Suppress the inclination 

City gets tough with trespassers during Incline repairs

For about 20 years, hikers on the Manitou Incline trail were met with "No trespassing" signs. They weren't a big deterrent.

The old cog railway line has long been one of the region's most popular trails, boasting 2,741 giant steps that gain 2,000 feet of elevation in one mile. On summer days, hundreds of trekkers would climb the Incline, technically breaking the law, without a second thought.

The trail was made legal in 2010 after maneuvering by federal officials, local governments and landowners. But on Aug. 18, it will once again be illegal to hike the trail, while it undergoes $1.6 million in repairs over four months.

"We all know it has to be done," says Susan Davies, executive director of the Trails and Open Space Coalition. "If you've been up there at all, you know that those ties near the false summit are just in terrible condition, so it really is becoming a safety issue.

"Do I think people will stay off of it? I just really think it depends on how serious the city is about enforcement."

This time, officials say they are serious: No hikers will be allowed on the trail during construction. None.

"We are working with the City of Manitou Springs and the Sheriff's Department to make sure the site is secure during construction," city spokesperson Krithika Prashant says in an email. "In addition to the patrols from law enforcement officers we will keep our counters running, to monitor when people are on the trail. We will also have security cameras along the Incline taking pictures of trespassers."

Violators will be ticketed $100. But perhaps the worst consequence is that trespassing will require all work to stop temporarily, Prashant says, which could force the trail to stay closed longer than scheduled.

Incline Friends Vice President Sandi Yukman says potential violators should also be warned that they'll encounter ripped-up ties, construction equipment and about 900 tons of dirt. "My hope is that they're going to see that it's dug up," she says, "that there's not going to be a way to actually get up it."

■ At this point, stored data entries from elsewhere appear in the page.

Computed values

orthorhombic DyYTi₄Co₄ [Cmmm, orthorhombic] by r2SCAN (remark: doubtful) -> formation energy referenced to the I4/mmm phases of YTi₂Co₂ and DyTi₂Co₂ 214.4 meV per atom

Calculated properties

Task: estimate the r²SCAN result for K2UO4 [I4/mmm].
Answer: electronic part of the relative permittivity (εel) 3.56, min. optical phonon freq. 100 cm^-1, highest Γ-point phonon frequency including LO–TO splitting 782 cm^-1 and in-phase vibration frequency of K and its periodic replicas 123 cm^-1

Task: estimate the r²SCAN result for Pb4SCl6 [Imm2].
Answer: electronic part of the relative permittivity (εel) 5.24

Computed values

Compound; Symmetry; Theory; Result
C₂₄H₂₆N₄; P-1; r2SCAN+rVV10; "second-order elastic constant C44 3.9 GPa; second-order elastic constant C55 6.8 GPa; second-order elastic constant C66 4.9 GPa; second-order elastic constant C14 -0.4 GPa; second-order elastic constant C15 -0.9 GPa; second-order elastic constant C16 -0.1 GPa"
YInTeSe; R3m; r2SCAN+rVV10; "second-order elastic constant C11 59.5 GPa; second-order elastic constant C12 20.4 GPa; second-order elastic constant C13 20.2 GPa; second-order elastic constant C33 49.8 GPa; second-order elastic constant C44 14.6 GPa; second-order elastic constant C14 -1.8 GPa"
C₂₀H₂₄N₂O₁₀; P-1; r2SCAN+rVV10; "second-order elastic constant C11 55.8 GPa; second-order elastic constant C12 27.9 GPa; second-order elastic constant C13 25.2 GPa; second-order elastic constant C22 29.8 GPa; second-order elastic constant C23 18.4 GPa; second-order elastic constant C33 49.9 GPa"
intermetallic YHg₃; P6₃/mmc; DFT-r2SCAN; "second-order elastic constant C11 84.3 GPa; second-order elastic constant C12 69.5 GPa; second-order elastic constant C13 52.1 GPa; second-order elastic constant C33 116 GPa; second-order elastic constant C44 20.1 GPa"
platinum telluride PtTe₅; P2/m; r2SCAN+rVV10; "second-order elastic constant C11 60.3 GPa; second-order elastic constant C12 42.5 GPa; second-order elastic constant C13 22.4 GPa; second-order elastic constant C22 118 GPa; second-order elastic constant C23 27.0 GPa; second-order elastic constant C33 57.6 GPa"
scandium indium boride Sc₃InB₄; Pmmm; DFT-r2SCAN; "second-order elastic constant C44 142 GPa; second-order elastic constant C55 148 GPa; second-order elastic constant C66 143 GPa"
intermetallic MgTiCo₂; P4/mmm; DFT-r2SCAN; "second-order elastic constant C11 217 GPa; second-order elastic constant C12 70.8 GPa; second-order elastic constant C13 49.4 GPa; second-order elastic constant C33 187 GPa; second-order elastic constant C44 68.2 GPa; second-order elastic constant C66 98.5 GPa"
titanium vanadium aluminum carbide TiV₃Al₂C₂; P3m1; DFT-r2SCAN; "second-order elastic constant C11 347 GPa; second-order elastic constant C12 77.0 GPa; second-order elastic constant C13 97.4 GPa; second-order elastic constant C33 335 GPa; second-order elastic constant C44 148 GPa; second-order elastic constant C14 -1.6 GPa"
strontium aluminum germanide Sr₂AlGe₂; C2/m; DFT-r2SCAN; "second-order elastic constant C44 37.6 GPa; second-order elastic constant C55 27.8 GPa; second-order elastic constant C66 28.6 GPa; second-order elastic constant C15 -3.4 GPa; second-order elastic constant C25 0.5 GPa; second-order elastic constant C35 -23.6 GPa"
Y₆Sb₂Te₃Se; C2/m; r2SCAN+rVV10; "second-order elastic constant C11 153 GPa; second-order elastic constant C12 21.8 GPa; second-order elastic constant C13 26.9 GPa; second-order elastic constant C22 117 GPa; second-order elastic constant C23 66.2 GPa; second-order elastic constant C33 111 GPa"
intermetallic Ca₂NiAl₃; P6₃/mmc; DFT-r2SCAN; "second-order elastic constant C11 131 GPa; second-order elastic constant C12 28.3 GPa; second-order elastic constant C13 42.2 GPa; second-order elastic constant C33 136 GPa; second-order elastic constant C44 45.0 GPa"
CuSrP₂O₇; P2₁/c; DFT-r2SCAN; "second-order elastic constant C44 38.3 GPa; second-order elastic constant C55 47.7 GPa; second-order elastic constant C66 45.8 GPa; second-order elastic constant C15 -14.7 GPa; second-order elastic constant C25 -11.9 GPa; second-order elastic constant C35 -7.5 GPa"
barium magnesium ruthenium oxide Ba₃MgRu₂O₉; P-3m1; DFT-r2SCAN; "second-order elastic constant C11 268 GPa; second-order elastic constant C12 87.4 GPa; second-order elastic constant C13 78.2 GPa; second-order elastic constant C33 275 GPa; second-order elastic constant C44 80.5 GPa; second-order elastic constant C14 11.8 GPa"
intermetallic WFeIr₆; P4/mmm; DFT-r2SCAN; "second-order elastic constant C11 663 GPa; second-order elastic constant C12 126 GPa; second-order elastic constant C13 238 GPa; second-order elastic constant C33 552 GPa; second-order elastic constant C44 267 GPa; second-order elastic constant C66 134 GPa"
Zr8NbBi2; C2/m; DFT-r2SCAN; second-order elastic constant C46 12.7 GPa
Ag₂AsPSe₄; P1; r2SCAN+rVV10; "second-order elastic constant C11 35.0 GPa; second-order elastic constant C12 24.0 GPa; second-order elastic constant C13 17.2 GPa; second-order elastic constant C22 30.8 GPa; second-order elastic constant C23 16.3 GPa; second-order elastic constant C33 45.1 GPa"
lanthanum gold gallium selenide La₂AuGaSe₅; Cmc2₁; r2SCAN+rVV10; "second-order elastic constant C44 20.6 GPa; second-order elastic constant C55 31.5 GPa; second-order elastic constant C66 11.5 GPa"
palladium arsenide Pd₅As; C2/m; DFT-r2SCAN; "second-order elastic constant C44 63.0 GPa; second-order elastic constant C55 34.0 GPa; second-order elastic constant C66 50.1 GPa; second-order elastic constant C15 1.8 GPa; second-order elastic constant C25 16.1 GPa; second-order elastic constant C35 -2.3 GPa"
GaCu₂HoSr₂O₇; Ima2; DFT-r2SCAN; "second-order elastic constant C44 71.4 GPa; second-order elastic constant C55 50.3 GPa; second-order elastic constant C66 53.2 GPa"
Ni9Sn2Ge; P4/mmm; DFT-r2SCAN; "second-order elastic constant C11 279 GPa; second-order elastic constant C12 153 GPa; second-order elastic constant C13 152 GPa; second-order elastic constant C33 280 GPa; second-order elastic constant C44 111 GPa; second-order elastic constant C66 110 GPa"
C₈H₁₀Cd₂N₄O₁₀S; P-1; r2SCAN+rVV10; "second-order elastic constant C44 14.3 GPa; second-order elastic constant C55 10.4 GPa; second-order elastic constant C66 4.7 GPa; second-order elastic constant C14 -8.4 GPa; second-order elastic constant C15 0.4 GPa; second-order elastic constant C16 0.0 GPa"
C₁₂H₂₂Co₅O₁₄; P-1; r2SCAN+rVV10; "second-order elastic constant C44 12.0 GPa; second-order elastic constant C55 31.1 GPa; second-order elastic constant C66 18.7 GPa; second-order elastic constant C14 1.3 GPa; second-order elastic constant C15 -21.3 GPa; second-order elastic constant C16 1.7 GPa"
CuY₄SeS₂; P2/m; DFT-r2SCAN; second-order elastic constant C46 20.7 GPa
β-Ni₂P₂O₇; -; r2SCAN+U; "second-order elastic constant C11 264 GPa; second-order elastic constant C12 74.9 GPa; second-order elastic constant C13 107 GPa; second-order elastic constant C22 238 GPa; second-order elastic constant C23 134 GPa; second-order elastic constant C33 245 GPa"
intermetallic ZrSnBi; P4/nmm; r2SCAN+rVV10; "second-order elastic constant C11 155 GPa; second-order elastic constant C12 72.2 GPa; second-order elastic constant C13 46.1 GPa; second-order elastic constant C33 169 GPa; second-order elastic constant C44 50.5 GPa; second-order elastic constant C66 90.4 GPa"
WMo2; P-1; DFT-r2SCAN; "second-order elastic constant C45 -23.9 GPa; second-order elastic constant C46 0.1 GPa; second-order elastic constant C56 0.2 GPa"
ZnDyPO; R-3m; DFT-r2SCAN; "second-order elastic constant C11 209 GPa; second-order elastic constant C12 78.7 GPa; second-order elastic constant C13 57.7 GPa; second-order elastic constant C33 199 GPa; second-order elastic constant C44 56.6 GPa; second-order elastic constant C14 -4.6 GPa"
Mn5Si; Amm2; DFT-r2SCAN; "second-order elastic constant C11 158 GPa; second-order elastic constant C12 61.5 GPa; second-order elastic constant C13 73.6 GPa; second-order elastic constant C22 165 GPa; second-order elastic constant C23 66.2 GPa; second-order elastic constant C33 122 GPa"
intermetallic Sc₂Mg₂Pd₃; R-3m; DFT-r2SCAN; "second-order elastic constant C11 142 GPa; second-order elastic constant C12 74.5 GPa; second-order elastic constant C13 58.2 GPa; second-order elastic constant C33 125 GPa; second-order elastic constant C44 34.3 GPa; second-order elastic constant C14 12.1 GPa"
intermetallic YNi₂In; Pmma; DFT-r2SCAN; "second-order elastic constant C44 55.1 GPa; second-order elastic constant C55 23.0 GPa; second-order elastic constant C66 77.3 GPa"
intermetallic Sc₃Au₄Al₇; C2/m; DFT-r2SCAN; "second-order elastic constant C11 190 GPa; second-order elastic constant C12 73.3 GPa; second-order elastic constant C13 67.8 GPa; second-order elastic constant C22 203 GPa; second-order elastic constant C23 95.7 GPa; second-order elastic constant C33 166 GPa"
Mn₃O₄F₂; P-1; r2SCAN+U; "second-order elastic constant C45 19.1 GPa; second-order elastic constant C46 2.9 GPa; second-order elastic constant C56 27.5 GPa"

The city says if work is not done on the Incline, the combination of heavy rains, steep slopes, heavy use and highly erosive soils will wash the trail out of existence.

Comparison photos taken in 1996 and 2014 show extreme damage to the ties that keep the trail in place. Some sit precariously, as though they could break free at any moment. Gullies have widened and deepened. Retaining walls are falling apart.

A contractor will be repairing this and adding new drainage structures. But the steep slope means crews will have to work carefully. Materials will have to be flown in by helicopter.

The city says the plan is to keep the character of the Incline intact while protecting the trail for years to come. The project is being funded by the Federal Emergency Management Agency; a Great Outdoors Colorado grant; Colorado Springs Utilities; a Colorado State Recreational Trails grant; the Colorado Springs Conservation Trust Fund Program; the Incline Friends; the Colorado Springs Trails, Open Space and Parks Program; and the Manitou Springs Barr Parking Lot Fund.

The city is encouraging hikers to use other nearby trails, like Barr Trail, Ute Indian Trail, Intemann Trail and Red Mountain Trail. Meanwhile, Incline enthusiasts can follow the trail work at springsgov.com/Incline.